The first question to answer is how much data our model requires to perform well; specifically, we want to understand whether our model has reached its capacity to learn, or if there is still room for improvement. This can be evaluated at the training phase by splitting the data into several parts, depending on the size of our dataset. We then train the model on larger and larger subsets of the complete dataset, testing it on the same test set and evaluating its performance. If we have enough data, at some point we should observe a plateau – this particular model architecture has extracted all the information it can from the dataset. We now have a sense of what a meaningful amount of data is for our model; the amount required to maximise its performance. If the model does not plateau, however, then there is no point considering continual learning techniques just yet. We will inevitably have to retrain our model when more data arrives to eke out the maximum performance our model is capable of.

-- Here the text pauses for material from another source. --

DFT results

[DFT-r2SCAN] Y2Co2Te in P-6m2 (remark: doubtful): C44 = 41.87 GPa, Hill-averaged Poisson ratio = 0.292, polycrystalline longitudinal elastic wave velocity vl = 4.653 km s⁻¹, polycrystalline transverse sound velocity = 2.522 km s⁻¹, θD^el = 297.2 K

Once we have a sense of how much data our model needs, we can begin to evaluate how long it takes before the performance of the model starts to decay. To do this, we sort our dataset in the order the data arrived and split it once again. We use the older subset of data to train a model, which should be as large as the meaningful data size we discovered in step one. Then we split the other, more recent subset of data into meaningful intervals, depending on our use case (e.g., days, weeks, or months). We then evaluate the performance of our model on each of these subsets – which are further and further in the future with respect to the data our model was trained on – and plot the results. This plot will give us an idea of how the model will perform in production as time goes by. At some point, we may notice that the performance of the model starts to decline. This may happen quickly or slowly depending on the domain and the use case, and gives us an idea of how long we can expect our model to last before we observe a degradation in its performance.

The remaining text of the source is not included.